About this exercise> Check each line of the records below for the string "from", then state how many lines contain it, with no other output.

Data provided>
Simulation summary

| Crystal | Space group | Functional | Remark | Calculated band gap [eV] | expt. |
|---|---|---|---|---|---|
| HgCoNpO6 | P-31c | hybrid DFT (HSE06) | - | 2.03 | - |
| MgP4O11 | P21/c | hybrid DFT (HSE06) | - | 7.31 | - |
| Ra₂UO₂(PO₄)₂ | C2/m | hybrid DFT (HSE06) | - | 4.22 | - |
| chalcopyrite silver selenogallate | I-42d | hybrid DFT (HSE06) | - | 1.44 | band gap 1.7 eV (optical absorption edge) |
| nickel dithiocyanate (Ni(SCN)₂) | C2/m | hybrid DFT (HSE06) | - | 2.95 | band gap 2.5 eV (powder, diffuse reflectance) |
| PbTiF6 | R-3m | hybrid DFT (HSE06) | - | 6.01 | - |
| SnNS | P2₁/c | hybrid DFT (HSE06) | - | 1.94 | - |
| LaCrO₄(OH) | P2₁/c | hybrid DFT (HSE06) | - | 3.93 | - |
| SrCaO2 | R-3m | GW (G0W0 from r2SCAN) | - | 5.88 | - |
| K₄MgZnSn₂ | C2/m | hybrid DFT (HSE06) | - | 0.53 | - |
| lithium lutetium orthosilicate (LiLuSiO₄) | Pnma | hybrid DFT (HSE06) | - | 6.61 | - |
| C₂₂H₄₂Si₂ | P-1 | hybrid DFT (HSE06) | - | 4.60 | - |
| Fe4GeO8 | C2/m | hybrid DFT (HSE06) | - | 3.55 | - |
| Na8TiAs4 | Fd-3m | hybrid DFT (HSE06) | - | 1.77 | - |
| C₄H₁₀CdCl₄F₆N₂ | C2/c | hybrid DFT (HSE06) | - | 5.17 | - |
| Ta2VO6 | C2/m | GW (G0W0 from r2SCAN) | - | 2.38 | - |
| yttrium oxide nitrate (YO(NO₃)) | Pcca | hybrid DFT (HSE06) | - | 4.53 | - |
| Fr₂LiSbBr₆ | Fm-3m | r2SCAN+rVV10 | - | 2.61 | - |
| calcium metagermanate (CaGeO₃) | P-1 | hybrid DFT (HSE06) | - | 5.22 | - |
| YCuSe₂ | P-42₁m | hybrid DFT (HSE06) | - | 2.01 | - |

Response to the task> 2